EXTRACT TO READ:
* * *
This patch provides foundational infrastructure for upcoming enhancements to
concurrent index builds by introducing:

- **ii_Auxiliary** in `IndexInfo`: Indicates that an index is an auxiliary
  index, specifically for use during concurrent index builds.
- **validate_index** in `IndexVacuumInfo`: Signals when a vacuum or cleanup
  operation is validating a newly built index (e.g., during concurrent build).

Additionally, a new **STIR (Short-Term Index Replacement)** access method is
introduced, intended solely for short-lived, auxiliary usage. STIR functions
as an ephemeral helper during concurrent index builds, temporarily storing TIDs
without providing the full features of a typical index. As such, it raises
warnings or errors when accessed outside its specialized usage path.

These changes lay essential groundwork for further improvements to concurrent
index builds.
* * *
HOW TO COMPLETE THIS TASK:
Answer the following questions using the text on concurrent index builds.
1. In which structure is ii_Auxiliary introduced?
2. What does validate_index signal?
3. What does STIR temporarily store during concurrent index builds?

DATA SUPPLIED:
* * *
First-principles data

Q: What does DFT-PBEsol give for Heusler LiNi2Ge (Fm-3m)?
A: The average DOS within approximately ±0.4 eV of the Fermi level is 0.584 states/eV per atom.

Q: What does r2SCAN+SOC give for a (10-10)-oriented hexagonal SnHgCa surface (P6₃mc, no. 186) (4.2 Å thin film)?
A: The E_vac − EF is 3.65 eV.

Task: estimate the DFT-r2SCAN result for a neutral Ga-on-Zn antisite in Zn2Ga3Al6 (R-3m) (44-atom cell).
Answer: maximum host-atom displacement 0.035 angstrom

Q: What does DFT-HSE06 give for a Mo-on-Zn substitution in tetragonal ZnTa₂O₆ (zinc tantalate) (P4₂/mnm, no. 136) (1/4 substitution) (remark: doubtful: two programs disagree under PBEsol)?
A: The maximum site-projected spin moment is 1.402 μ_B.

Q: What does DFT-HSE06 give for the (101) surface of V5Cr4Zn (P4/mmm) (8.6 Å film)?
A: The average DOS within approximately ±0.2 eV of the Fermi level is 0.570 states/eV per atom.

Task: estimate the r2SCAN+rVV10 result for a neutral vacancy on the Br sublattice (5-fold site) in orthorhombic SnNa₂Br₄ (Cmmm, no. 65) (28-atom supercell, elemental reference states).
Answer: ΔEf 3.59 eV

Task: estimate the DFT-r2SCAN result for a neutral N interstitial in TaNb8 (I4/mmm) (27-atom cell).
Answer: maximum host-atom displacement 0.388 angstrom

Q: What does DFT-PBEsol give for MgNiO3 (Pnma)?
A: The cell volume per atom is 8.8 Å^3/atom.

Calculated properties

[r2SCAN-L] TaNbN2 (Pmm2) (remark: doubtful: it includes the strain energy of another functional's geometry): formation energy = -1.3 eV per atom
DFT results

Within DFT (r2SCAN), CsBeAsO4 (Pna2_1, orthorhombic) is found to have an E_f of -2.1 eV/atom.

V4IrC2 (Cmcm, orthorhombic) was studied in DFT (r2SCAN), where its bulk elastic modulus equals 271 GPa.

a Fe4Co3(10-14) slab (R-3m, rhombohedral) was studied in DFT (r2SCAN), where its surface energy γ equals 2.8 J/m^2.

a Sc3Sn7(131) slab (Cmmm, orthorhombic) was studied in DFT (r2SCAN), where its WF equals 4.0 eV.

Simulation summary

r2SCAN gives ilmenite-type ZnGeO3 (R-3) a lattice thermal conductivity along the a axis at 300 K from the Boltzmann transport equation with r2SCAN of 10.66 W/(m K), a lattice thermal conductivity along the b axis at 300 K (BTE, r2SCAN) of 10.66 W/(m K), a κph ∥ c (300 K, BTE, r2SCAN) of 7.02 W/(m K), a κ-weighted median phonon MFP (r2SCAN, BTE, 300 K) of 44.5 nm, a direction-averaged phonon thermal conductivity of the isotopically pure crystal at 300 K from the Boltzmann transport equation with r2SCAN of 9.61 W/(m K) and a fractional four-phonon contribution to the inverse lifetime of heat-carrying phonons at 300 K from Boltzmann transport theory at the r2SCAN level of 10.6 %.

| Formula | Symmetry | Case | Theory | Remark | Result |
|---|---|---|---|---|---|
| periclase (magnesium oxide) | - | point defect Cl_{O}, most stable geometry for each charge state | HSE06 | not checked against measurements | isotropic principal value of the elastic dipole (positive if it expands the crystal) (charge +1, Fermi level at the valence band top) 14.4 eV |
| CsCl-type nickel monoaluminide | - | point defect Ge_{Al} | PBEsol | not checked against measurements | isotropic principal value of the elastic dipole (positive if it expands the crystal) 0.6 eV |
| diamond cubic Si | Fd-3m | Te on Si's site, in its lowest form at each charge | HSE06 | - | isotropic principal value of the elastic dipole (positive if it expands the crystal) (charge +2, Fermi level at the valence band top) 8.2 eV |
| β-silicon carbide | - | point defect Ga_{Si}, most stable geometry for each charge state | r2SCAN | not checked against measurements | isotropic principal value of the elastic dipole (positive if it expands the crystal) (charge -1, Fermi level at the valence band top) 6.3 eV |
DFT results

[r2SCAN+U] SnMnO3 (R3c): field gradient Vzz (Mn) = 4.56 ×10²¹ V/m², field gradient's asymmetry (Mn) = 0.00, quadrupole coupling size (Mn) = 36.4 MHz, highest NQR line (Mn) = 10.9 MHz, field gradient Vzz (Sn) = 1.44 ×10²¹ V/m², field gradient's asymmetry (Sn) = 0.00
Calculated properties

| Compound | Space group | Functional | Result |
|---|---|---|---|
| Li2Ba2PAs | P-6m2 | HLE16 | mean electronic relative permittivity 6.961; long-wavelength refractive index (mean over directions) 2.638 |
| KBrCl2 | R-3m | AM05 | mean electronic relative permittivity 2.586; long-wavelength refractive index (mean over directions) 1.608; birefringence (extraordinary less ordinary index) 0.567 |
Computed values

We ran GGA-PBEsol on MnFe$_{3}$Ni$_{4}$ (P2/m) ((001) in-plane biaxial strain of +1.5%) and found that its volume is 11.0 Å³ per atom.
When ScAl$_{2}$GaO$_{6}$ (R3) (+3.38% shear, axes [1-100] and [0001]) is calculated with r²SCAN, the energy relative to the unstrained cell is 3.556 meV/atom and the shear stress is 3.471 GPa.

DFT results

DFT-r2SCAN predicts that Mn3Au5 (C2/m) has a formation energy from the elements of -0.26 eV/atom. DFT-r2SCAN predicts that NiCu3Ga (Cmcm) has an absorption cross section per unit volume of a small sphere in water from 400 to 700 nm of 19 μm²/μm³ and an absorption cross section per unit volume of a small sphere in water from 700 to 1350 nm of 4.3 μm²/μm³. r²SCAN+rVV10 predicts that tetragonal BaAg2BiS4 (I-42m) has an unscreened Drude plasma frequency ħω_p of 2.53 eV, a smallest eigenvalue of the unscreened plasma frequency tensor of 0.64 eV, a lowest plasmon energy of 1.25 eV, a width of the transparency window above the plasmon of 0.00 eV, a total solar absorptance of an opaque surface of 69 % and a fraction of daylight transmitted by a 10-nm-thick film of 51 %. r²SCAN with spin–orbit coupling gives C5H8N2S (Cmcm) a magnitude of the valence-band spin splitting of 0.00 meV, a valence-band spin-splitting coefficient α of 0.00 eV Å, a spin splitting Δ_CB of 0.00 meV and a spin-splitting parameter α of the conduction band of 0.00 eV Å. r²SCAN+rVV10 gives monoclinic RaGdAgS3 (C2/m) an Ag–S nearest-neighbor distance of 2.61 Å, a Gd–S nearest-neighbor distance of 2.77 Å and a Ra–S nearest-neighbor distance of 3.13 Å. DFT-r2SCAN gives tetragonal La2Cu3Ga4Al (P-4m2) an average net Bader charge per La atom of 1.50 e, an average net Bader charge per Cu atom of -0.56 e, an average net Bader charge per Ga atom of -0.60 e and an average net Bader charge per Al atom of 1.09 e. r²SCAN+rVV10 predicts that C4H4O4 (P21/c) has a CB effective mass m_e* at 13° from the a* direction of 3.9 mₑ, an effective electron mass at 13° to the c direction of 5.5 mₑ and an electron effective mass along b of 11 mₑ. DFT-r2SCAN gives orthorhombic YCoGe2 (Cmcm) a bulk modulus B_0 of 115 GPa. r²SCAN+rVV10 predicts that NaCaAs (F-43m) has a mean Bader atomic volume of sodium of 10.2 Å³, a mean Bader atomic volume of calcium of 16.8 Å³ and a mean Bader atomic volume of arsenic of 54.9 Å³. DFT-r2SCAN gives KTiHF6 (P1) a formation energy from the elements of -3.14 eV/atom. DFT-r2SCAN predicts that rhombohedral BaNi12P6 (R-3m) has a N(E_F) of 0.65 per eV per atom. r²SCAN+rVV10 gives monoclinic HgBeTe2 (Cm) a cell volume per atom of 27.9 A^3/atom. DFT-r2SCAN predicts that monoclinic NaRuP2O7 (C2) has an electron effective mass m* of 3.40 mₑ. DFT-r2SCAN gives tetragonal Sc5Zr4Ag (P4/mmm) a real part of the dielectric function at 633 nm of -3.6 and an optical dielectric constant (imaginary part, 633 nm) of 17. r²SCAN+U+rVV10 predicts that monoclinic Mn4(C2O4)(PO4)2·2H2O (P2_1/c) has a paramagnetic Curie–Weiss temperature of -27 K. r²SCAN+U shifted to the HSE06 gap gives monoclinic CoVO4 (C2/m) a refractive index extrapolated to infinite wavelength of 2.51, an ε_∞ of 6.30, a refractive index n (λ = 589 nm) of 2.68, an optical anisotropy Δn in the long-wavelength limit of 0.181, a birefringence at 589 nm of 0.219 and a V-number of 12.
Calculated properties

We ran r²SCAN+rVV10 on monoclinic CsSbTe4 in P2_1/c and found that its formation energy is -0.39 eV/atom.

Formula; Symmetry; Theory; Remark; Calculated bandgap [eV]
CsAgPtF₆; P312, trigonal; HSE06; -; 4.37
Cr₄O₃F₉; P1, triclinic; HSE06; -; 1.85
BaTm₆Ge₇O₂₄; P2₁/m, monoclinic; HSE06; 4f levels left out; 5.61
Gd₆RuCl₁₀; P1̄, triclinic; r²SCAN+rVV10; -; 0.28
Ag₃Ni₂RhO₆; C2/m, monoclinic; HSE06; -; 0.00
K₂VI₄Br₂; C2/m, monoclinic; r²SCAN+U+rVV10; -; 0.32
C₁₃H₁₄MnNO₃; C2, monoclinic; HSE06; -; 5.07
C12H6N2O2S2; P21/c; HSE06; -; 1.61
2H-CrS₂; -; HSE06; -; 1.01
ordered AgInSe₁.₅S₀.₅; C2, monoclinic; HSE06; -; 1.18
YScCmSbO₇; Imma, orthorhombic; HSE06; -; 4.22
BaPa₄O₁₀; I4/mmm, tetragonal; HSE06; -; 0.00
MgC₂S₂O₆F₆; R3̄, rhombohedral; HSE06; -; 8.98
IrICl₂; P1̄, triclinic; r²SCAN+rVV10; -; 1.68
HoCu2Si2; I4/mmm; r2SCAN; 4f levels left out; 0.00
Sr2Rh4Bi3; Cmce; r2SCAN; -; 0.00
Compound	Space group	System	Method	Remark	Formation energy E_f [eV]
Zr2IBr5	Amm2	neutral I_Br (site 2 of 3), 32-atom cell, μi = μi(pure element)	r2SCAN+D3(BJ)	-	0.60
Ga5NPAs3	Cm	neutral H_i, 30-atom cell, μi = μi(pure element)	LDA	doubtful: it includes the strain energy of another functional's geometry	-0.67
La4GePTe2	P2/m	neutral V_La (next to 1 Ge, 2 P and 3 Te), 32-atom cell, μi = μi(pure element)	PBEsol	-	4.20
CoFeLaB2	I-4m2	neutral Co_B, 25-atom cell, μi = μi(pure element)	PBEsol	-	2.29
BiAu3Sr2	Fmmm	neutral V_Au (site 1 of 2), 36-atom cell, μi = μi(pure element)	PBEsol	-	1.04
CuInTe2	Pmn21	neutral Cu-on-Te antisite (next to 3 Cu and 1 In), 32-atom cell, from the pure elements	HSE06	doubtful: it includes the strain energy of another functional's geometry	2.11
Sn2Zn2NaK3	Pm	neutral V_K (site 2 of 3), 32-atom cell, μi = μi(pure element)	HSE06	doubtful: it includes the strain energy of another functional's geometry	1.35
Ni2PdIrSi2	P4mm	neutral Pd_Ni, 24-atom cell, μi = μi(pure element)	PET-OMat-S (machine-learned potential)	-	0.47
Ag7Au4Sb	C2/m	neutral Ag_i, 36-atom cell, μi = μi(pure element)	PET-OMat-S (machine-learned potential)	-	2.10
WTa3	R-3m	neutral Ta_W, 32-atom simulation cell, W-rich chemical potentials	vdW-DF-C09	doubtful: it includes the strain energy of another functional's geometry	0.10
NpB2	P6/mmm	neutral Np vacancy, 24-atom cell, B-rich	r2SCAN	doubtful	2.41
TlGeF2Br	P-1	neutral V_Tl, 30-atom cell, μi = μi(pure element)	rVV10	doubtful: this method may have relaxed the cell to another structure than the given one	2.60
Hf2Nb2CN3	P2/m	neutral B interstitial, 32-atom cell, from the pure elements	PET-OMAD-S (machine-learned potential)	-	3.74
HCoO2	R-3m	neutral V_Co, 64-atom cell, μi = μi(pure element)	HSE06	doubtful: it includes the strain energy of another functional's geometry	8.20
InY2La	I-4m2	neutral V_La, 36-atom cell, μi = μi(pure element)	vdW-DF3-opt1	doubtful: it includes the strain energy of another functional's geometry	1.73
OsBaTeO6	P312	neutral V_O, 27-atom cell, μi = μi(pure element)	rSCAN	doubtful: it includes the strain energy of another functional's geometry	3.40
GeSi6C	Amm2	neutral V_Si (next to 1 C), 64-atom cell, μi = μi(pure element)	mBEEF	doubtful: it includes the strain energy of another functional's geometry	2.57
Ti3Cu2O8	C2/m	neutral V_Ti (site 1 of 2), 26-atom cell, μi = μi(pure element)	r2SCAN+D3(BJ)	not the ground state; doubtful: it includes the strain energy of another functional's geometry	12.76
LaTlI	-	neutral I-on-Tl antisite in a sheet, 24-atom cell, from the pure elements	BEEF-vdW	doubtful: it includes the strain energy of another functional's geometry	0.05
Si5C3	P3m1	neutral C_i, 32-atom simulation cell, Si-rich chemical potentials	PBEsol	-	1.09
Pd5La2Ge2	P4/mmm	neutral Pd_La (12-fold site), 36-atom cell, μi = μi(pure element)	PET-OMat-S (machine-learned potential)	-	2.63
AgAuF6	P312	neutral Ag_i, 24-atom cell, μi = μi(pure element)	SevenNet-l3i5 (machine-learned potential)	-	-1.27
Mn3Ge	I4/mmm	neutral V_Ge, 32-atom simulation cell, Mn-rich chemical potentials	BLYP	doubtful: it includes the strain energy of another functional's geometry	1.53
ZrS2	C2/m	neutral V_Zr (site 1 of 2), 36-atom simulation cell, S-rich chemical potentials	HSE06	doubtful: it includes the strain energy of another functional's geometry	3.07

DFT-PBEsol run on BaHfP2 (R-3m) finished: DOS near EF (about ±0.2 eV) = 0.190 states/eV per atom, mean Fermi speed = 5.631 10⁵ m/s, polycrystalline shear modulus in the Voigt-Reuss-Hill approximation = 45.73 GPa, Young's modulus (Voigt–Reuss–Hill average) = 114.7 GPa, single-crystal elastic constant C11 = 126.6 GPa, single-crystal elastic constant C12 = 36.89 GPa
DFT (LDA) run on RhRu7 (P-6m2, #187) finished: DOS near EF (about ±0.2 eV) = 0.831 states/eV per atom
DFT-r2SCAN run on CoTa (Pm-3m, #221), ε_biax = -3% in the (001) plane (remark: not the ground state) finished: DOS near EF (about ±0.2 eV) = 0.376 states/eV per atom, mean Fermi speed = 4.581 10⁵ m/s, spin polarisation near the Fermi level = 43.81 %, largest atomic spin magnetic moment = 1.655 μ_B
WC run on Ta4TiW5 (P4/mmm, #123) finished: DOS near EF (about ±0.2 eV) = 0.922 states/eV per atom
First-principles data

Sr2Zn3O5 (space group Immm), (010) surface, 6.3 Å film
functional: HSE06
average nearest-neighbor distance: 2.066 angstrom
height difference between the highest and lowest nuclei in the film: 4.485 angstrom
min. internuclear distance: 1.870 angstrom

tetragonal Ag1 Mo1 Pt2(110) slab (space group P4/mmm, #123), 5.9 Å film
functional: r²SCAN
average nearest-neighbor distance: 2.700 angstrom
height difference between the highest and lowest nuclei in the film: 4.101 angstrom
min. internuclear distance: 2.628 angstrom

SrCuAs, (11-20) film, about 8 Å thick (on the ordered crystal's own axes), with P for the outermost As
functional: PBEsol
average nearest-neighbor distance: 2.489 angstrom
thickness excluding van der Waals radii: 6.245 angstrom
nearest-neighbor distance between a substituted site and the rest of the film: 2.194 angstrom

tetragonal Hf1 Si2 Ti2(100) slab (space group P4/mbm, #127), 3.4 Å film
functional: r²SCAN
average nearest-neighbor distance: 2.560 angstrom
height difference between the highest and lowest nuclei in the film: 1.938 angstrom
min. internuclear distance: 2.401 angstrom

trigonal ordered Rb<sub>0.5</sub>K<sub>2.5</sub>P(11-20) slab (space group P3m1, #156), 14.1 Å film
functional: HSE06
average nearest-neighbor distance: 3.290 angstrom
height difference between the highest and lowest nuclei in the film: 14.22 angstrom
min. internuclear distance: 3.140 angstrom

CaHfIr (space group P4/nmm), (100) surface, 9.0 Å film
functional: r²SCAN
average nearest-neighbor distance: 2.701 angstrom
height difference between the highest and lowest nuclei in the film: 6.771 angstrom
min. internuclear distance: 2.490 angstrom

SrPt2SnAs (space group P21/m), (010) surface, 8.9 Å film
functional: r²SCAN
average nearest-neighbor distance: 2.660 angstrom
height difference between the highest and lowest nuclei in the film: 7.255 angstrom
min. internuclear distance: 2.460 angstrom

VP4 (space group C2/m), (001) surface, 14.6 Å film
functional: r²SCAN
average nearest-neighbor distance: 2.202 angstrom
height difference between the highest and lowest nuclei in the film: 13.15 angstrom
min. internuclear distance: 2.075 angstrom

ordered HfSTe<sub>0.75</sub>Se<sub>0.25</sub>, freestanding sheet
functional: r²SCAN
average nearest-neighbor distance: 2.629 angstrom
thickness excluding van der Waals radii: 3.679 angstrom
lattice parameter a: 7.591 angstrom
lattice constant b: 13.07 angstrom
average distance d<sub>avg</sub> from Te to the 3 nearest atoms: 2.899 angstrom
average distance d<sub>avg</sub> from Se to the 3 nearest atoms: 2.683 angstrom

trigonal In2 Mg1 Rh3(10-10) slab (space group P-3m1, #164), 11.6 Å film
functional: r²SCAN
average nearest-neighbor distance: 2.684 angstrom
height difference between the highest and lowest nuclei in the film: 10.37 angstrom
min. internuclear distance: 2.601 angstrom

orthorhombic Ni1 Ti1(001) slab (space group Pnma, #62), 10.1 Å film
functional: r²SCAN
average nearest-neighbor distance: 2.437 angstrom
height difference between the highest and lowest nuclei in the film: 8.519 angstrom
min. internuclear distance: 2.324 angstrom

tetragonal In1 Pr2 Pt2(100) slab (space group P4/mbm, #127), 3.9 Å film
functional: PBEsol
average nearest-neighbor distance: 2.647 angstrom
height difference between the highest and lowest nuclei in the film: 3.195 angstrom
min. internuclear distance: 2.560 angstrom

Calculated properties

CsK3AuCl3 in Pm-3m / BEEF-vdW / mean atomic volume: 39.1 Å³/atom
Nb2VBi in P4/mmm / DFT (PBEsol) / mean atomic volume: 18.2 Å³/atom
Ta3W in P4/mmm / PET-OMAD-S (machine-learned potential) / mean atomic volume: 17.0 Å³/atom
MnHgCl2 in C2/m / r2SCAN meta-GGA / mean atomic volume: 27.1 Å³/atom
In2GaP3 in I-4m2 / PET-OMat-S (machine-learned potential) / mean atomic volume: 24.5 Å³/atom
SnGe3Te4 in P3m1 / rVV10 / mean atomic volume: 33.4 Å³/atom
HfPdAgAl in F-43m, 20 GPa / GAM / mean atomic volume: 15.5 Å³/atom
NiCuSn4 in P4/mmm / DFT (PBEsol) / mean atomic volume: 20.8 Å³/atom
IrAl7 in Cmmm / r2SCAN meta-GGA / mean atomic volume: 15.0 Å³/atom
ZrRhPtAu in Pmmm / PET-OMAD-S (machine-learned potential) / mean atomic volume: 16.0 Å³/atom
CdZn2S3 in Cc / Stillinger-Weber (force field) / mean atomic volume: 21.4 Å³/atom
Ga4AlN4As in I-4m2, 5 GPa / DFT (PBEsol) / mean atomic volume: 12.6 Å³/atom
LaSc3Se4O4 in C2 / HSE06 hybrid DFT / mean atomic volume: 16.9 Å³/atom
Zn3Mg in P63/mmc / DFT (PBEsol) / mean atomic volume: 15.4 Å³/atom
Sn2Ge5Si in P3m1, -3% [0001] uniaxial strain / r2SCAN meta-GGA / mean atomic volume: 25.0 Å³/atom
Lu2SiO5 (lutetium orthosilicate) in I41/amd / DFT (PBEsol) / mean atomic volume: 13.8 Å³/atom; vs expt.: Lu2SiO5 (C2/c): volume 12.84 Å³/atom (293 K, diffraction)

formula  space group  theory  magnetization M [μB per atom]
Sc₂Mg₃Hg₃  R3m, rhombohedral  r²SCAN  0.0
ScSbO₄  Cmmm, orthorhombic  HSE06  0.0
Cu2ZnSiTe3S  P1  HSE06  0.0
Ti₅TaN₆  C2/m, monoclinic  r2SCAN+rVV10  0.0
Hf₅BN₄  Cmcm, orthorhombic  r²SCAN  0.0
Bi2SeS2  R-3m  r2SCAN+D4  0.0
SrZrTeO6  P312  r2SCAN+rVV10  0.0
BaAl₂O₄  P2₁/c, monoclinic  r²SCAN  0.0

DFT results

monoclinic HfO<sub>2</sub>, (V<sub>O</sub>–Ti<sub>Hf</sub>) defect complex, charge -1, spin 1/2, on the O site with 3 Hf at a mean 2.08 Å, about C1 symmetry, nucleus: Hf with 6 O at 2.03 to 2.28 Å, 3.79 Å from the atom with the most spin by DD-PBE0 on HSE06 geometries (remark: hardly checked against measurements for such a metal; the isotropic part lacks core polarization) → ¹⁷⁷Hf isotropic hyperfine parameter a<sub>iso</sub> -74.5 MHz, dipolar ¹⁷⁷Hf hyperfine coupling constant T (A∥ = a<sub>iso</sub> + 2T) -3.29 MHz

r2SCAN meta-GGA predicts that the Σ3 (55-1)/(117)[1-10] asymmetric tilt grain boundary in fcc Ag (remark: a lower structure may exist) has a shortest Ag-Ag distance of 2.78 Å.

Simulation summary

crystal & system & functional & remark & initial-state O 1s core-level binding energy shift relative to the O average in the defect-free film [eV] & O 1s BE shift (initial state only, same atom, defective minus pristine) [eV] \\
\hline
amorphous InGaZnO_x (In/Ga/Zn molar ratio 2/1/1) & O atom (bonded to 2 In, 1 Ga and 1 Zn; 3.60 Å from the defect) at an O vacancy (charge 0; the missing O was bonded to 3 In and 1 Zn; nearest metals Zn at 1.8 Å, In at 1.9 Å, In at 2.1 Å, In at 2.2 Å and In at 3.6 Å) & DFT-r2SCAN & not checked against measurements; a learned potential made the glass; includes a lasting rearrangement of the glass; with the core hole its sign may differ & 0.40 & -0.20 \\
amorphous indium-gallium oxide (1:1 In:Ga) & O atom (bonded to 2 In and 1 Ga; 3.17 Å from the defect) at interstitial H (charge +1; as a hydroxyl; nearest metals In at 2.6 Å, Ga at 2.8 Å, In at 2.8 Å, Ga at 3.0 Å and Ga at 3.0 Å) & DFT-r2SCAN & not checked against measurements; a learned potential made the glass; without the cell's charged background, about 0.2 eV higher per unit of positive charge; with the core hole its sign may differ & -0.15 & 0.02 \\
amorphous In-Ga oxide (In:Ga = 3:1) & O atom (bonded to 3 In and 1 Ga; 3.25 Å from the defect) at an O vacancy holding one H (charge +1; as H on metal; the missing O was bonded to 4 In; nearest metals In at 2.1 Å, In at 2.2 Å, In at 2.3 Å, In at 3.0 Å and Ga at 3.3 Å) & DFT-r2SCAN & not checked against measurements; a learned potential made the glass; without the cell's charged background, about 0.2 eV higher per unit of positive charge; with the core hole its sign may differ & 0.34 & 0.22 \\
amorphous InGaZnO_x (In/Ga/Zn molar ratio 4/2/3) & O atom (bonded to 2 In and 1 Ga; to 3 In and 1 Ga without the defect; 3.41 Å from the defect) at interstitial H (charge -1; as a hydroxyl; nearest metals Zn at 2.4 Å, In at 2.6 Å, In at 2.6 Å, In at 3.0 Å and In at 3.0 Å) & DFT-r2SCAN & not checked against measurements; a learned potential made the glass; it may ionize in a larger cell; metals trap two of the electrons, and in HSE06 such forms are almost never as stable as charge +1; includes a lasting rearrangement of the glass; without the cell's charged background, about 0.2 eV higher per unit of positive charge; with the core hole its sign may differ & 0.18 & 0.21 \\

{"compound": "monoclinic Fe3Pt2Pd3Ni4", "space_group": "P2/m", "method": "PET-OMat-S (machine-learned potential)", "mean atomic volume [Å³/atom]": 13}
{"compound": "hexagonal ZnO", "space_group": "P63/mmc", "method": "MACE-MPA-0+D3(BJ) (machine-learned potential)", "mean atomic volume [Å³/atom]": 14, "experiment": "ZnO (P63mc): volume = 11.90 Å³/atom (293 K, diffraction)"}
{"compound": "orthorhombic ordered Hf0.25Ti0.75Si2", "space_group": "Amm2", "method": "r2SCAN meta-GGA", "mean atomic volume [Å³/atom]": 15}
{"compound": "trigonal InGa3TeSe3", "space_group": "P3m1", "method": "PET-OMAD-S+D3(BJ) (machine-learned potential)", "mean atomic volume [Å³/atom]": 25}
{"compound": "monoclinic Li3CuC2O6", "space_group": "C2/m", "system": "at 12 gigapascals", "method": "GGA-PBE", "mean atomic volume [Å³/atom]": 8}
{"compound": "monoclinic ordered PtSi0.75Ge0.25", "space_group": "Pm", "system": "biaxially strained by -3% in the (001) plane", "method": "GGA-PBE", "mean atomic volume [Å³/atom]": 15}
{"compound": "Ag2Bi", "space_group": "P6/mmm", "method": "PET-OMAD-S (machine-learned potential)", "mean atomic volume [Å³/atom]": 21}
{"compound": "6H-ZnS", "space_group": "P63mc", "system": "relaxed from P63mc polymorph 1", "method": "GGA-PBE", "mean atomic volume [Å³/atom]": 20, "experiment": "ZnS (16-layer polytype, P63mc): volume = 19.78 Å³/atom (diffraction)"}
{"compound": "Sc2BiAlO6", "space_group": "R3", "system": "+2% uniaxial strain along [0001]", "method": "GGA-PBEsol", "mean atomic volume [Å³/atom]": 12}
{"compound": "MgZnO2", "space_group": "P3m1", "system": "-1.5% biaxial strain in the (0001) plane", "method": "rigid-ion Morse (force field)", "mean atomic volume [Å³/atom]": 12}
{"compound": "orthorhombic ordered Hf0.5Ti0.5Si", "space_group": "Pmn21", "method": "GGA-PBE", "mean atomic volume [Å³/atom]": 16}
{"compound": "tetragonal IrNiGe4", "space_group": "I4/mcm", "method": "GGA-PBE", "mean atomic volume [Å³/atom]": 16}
* * *
FINAL ANSWER:
1. IndexInfo.
2. That a vacuum or cleanup operation is validating a newly built index.
3. TIDs.